PORT SUDAN: Nearly three years of war have put the Sudanese people through “hell,” the UN’s rights chief said on Sunday, blasting the vast sums spent on advanced weaponry at the expense of humanitarian aid and the recruitment of child soldiers.
Since April 2023, Sudan has been gripped by a conflict between the army and the paramilitary Rapid Support Forces that has left tens of thousands of people dead and around 11 million displaced.
Speaking in Port Sudan during his first wartime visit, UN Human Rights commissioner Volker Turk said the population had endured “horror and hell,” calling it “despicable” that funds that “should be used to alleviate the suffering of the population” are instead spent on advanced weapons, particularly drones.

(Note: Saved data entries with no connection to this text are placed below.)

{"compound": "orthorhombic HfZrTi2O8 (hafnium zirconium titanium oxide)", "space_group": "Imm2", "system": "(010) surface, t_film = 10.1 Å", "method": "MACE-MPA-0 (machine-learned potential)", "surface energy γ [J/m2]": 0.67}
{"compound": "WC-type NbN", "space_group": "P-6m2", "system": "(11-20) surface, 5.9 Å film", "method": "vdW-DF", "remark": "doubtful: it includes the strain energy of another functional's geometry", "surface energy γ [J/m2]": 2.88}
{"compound": "α-KHF2(100) surface", "system": "t_film = 10.9 Å", "method": "DFT-r2SCAN", "surface energy γ [J/m2]": 0.29}
{"compound": "monoclinic Si3C2Ge(100) surface", "space_group": "C2", "system": "t_film = 14.9 Å", "method": "DFT-PBE", "remark": "doubtful: it includes the strain energy of another functional's geometry", "surface energy γ [J/m2]": 1.23}
{"compound": "orthorhombic intermetallic Ru2Pt(001) surface", "space_group": "Immm", "system": "t_film = 16.5 Å", "method": "DFT-PBE", "surface energy γ [J/m2]": 3.17}
{"compound": "Cd5S3SeTe", "space_group": "R3m", "system": "(11-20) surface, 8.5 Å film", "method": "DFT-PBE", "remark": "doubtful: it includes the strain energy of another functional's geometry", "surface energy γ [J/m2]": 0.23}
{"compound": "orthorhombic NiSi (nickel silicide)", "space_group": "Pmmn", "system": "(010) surface, t_film = 14.6 Å", "method": "BLYP", "surface energy γ [J/m2]": 0.99}
{"compound": "hexagonal Ti4InC2Sb(11-20) surface", "space_group": "P-6m2", "system": "t_film = 4.8 Å", "method": "PET-MAD-S 1.6 (machine-learned potential)", "surface energy γ [J/m2]": 2.12}
{"compound": "cubic LaB6 (lanthanum boride)", "space_group": "Pm-3m", "system": "(111) surface, t_film = 7.2 Å", "method": "PET-OMAD-S (machine-learned potential)", "surface energy γ [J/m2]": 1.56}
{"compound": "tetragonal WGeSi(110) surface", "space_group": "I4mm", "system": "t_film = 9.3 Å", "method": "DFT-PBE", "surface energy γ [J/m2]": 1.92}
{"compound": "orthorhombic intermetallic AgCuAl2(100) surface", "space_group": "Imm2", "system": "t_film = 4.4 Å", "method": "PET-MAD-S 1.6 (machine-learned potential)", "surface energy γ [J/m2]": 1.28}
{"compound": "chalcopyrite CuAlTe2(110) surface", "system": "t_film = 4.2 Å", "method": "PBE+D3(BJ)", "remark": "doubtful: it includes the strain energy of another functional's geometry", "surface energy γ [J/m2]": 0.49}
DFT results

1. BiSeCl (bismuth selenide chloride) (Pnma, No. 62): HSE06@PBE calculated Eg^dir 2.412 eV
2. In2Ga2P3As (R3m, No. 160), under uniaxial strain of +3% in the [0001] direction: DFT (r2SCAN) calculated Eg^dir 0.384 eV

Calculated properties

Compound	Space group	Method	Result
trigonal Ga2In2Ag4Mg3	P-3m1	r2SCAN	states at the Fermi level 0.33 per eV per atom
monoclinic Ca2CmNbO6	Pc	r2SCAN	electrons per atom (filled shells, O 2p) 5.0; band centre from the valence band top (filled shells, O 2p) -2.22 eV
orthorhombic AlScMnS4	Imma	r2SCAN	elastic constant (C44) 46.5 GPa; elastic constant (C55) 46.4 GPa; elastic constant (C66) 29.6 GPa
orthorhombic Ru2CaSrO6	Pmc2_1	r2SCAN	magnetisation 0.40 T; spin polarisation at Fermi level -100 %
monoclinic WZr5	Cm	r2SCAN	permittivity at 633 nm (ε1) -2.9; permittivity at 633 nm (ε2) 19
monoclinic Ag2PO4	P2_1/m	r2SCAN	field gradient Vzz (P) -1.60 ×10²¹ V/m²; field gradient's asymmetry (P) 0.26
trigonal Ga2CuAc3O9	P-3m1	HSE06	theoretical least direct gap 2.33 eV; theoretical band gap with spin-orbit coupling 1.96 eV
Li3Cu2FeO6	C2/m	r²SCAN+U	electrons per atom (filled shells, Cu 3d) 9.0; band centre from the valence band top (filled shells, Cu 3d) -5.02 eV; electrons per atom (filled shells, Fe 3d) 5.7; band centre from the valence band top (filled shells, Fe 3d) -5.67 eV; electrons per atom (filled shells, O 2p) 5.2; band centre from the valence band top (filled shells, O 2p) -2.91 eV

DFT results

NO adsorbate on the clean (111) surface of copper, not dissociated, surface concentration 1.14E14 cm-2
functional: RPBE
length of the shortest adsorbate-to-surface N-Cu bond: 2.02 Å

crystal; space group; system; functional; remark; result; expt.
TlCdZrF₇; Cmcm; -; DD-RSH-CAM; -; "calculated max. energy gap near E_F 8.332 eV; calculated HOMO-LUMO energy gap ΔE_HL 8.332 eV"; -
Lu2Te3; R-3; Sc substituting for Lu (site 2 of 3), 1 in 12; HSE06; -; "calculated max. energy gap near E_F 1.568 eV; calculated HOMO-LUMO energy gap ΔE_HL 1.568 eV"; -
α-Cs₃Sb₂Cl₉; P3̄m1; Hg at the Sb position, 1 of 4 replaced; HSE06; -; calculated max. energy gap near E_F 2.315 eV; undoped Cs3Sb2Cl9 (P-3m1): optical gap 3.09 eV (powder)
Ba₂ZrGeO₆; Fm3̄m; Ti at the Ge position, 1 of 4 replaced; HSE06; -; "calculated max. energy gap near E_F 4.504 eV; calculated HOMO-LUMO energy gap ΔE_HL 4.504 eV"; -
CaAl2B2O7; R32; Sn substituting for Al, 1 in 8; HISS; doubtful: the cell isn't fully relaxed; "calculated max. energy gap near E_F 2.820 eV; calculated HOMO-LUMO energy gap ΔE_HL 2.498 eV; M_tot per cell 1 μB; maximum local spin moment 0.193 μB"; -
lithium niobate-type ZnGeO₃; -; Mn at the Zn position, 1 of 8 replaced; r2SCAN0; -; "calculated max. energy gap near E_F 3.747 eV; calculated HOMO-LUMO energy gap ΔE_HL 3.747 eV; M_tot per cell 5 μB; maximum local spin moment 4.348 μB"; -
MgGeP₂; I4̄2d; Se at the Ge position, dopant: Se, 12.5%; MN12-SX; -; "calculated max. energy gap near E_F 0.747 eV; calculated HOMO-LUMO energy gap ΔE_HL 0.747 eV"; undoped MgGeP2 (sphalerite, F-43m): band gap 2.0 eV
CuGaSnSe₄; I4̄; Zn at the Ga position, 1 of 5 replaced; HSE06; -; "calculated max. energy gap near E_F 1.502 eV; calculated HOMO-LUMO energy gap ΔE_HL 0.000 eV"; undoped CuGaSnSe4 (tetragonal): band gap 1.42 eV
NaAg₂PS₄; I4̄2m; neutral antisite Ag on the Na sublattice, periodic cell with 32 atoms; DD-RSH-CAM; -; "calculated max. energy gap near E_F 2.861 eV; calculated HOMO-LUMO energy gap ΔE_HL 2.861 eV"; -
Na₂BiSbTe₄; P2/m; Ti at the Sb position, 1 of 4 replaced; rMS-RPBEl; -; "calculated max. energy gap near E_F 0.449 eV; calculated HOMO-LUMO energy gap ΔE_HL 0.449 eV"; -
h-YInO₃; -; Ti at the In position, 1 of 6 replaced; HSE06; doubtful: the k-mesh, or the interpolation on it, may be too coarse; calculated max. energy gap near E_F 3.506 eV; undoped YInO3 (P63cm): band gap 3.8 eV (powder, diffuse reflectance edge)
In2Ga5Sb7; P1; -; HSE06; -; "calculated max. energy gap near E_F 0.528 eV; calculated HOMO-LUMO energy gap ΔE_HL 0.528 eV"; -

More than 21 million people are facing acute food insecurity, and two-thirds of Sudan’s population is in urgent need of humanitarian aid, according to the UN.
In addition to the world’s largest hunger and displacement crisis, Sudan is also facing “the increasing militarization of society by all parties to the conflict, including through the arming of civilians and recruitment and use of children,” Turk added.
He said he had heard testimony of “unbearable” atrocities from survivors of attacks in Darfur, and warned of similar crimes unfolding in the Kordofan region — the current epicenter of the fighting.
Testimony of these atrocities must be heard by “the commanders of this conflict and those who are arming, funding and profiting from this war,” he said.
Mediation efforts have failed to produce a ceasefire, even after international outrage intensified last year with reports of mass killings, rape, and abductions during the RSF’s takeover of El-Fasher in Darfur.
“We must ensure that the perpetrators of these horrific violations face justice regardless of the affiliation,” Turk said on Sunday, adding that repeated attacks on civilian infrastructure could constitute “war crimes.”
He called on both sides to “cease intolerable attacks against civilian objects that are indispensable to the civilian population, including markets, health facilities, schools and shelters.”
Turk again warned on Sunday that crimes similar to those seen in El-Fasher could recur in volatile Kordofan, where the RSF has advanced, besieging and attacking several key cities.
Hundreds of thousands face starvation across the region, where more than 65,000 people have been displaced since October, according to the latest UN figures.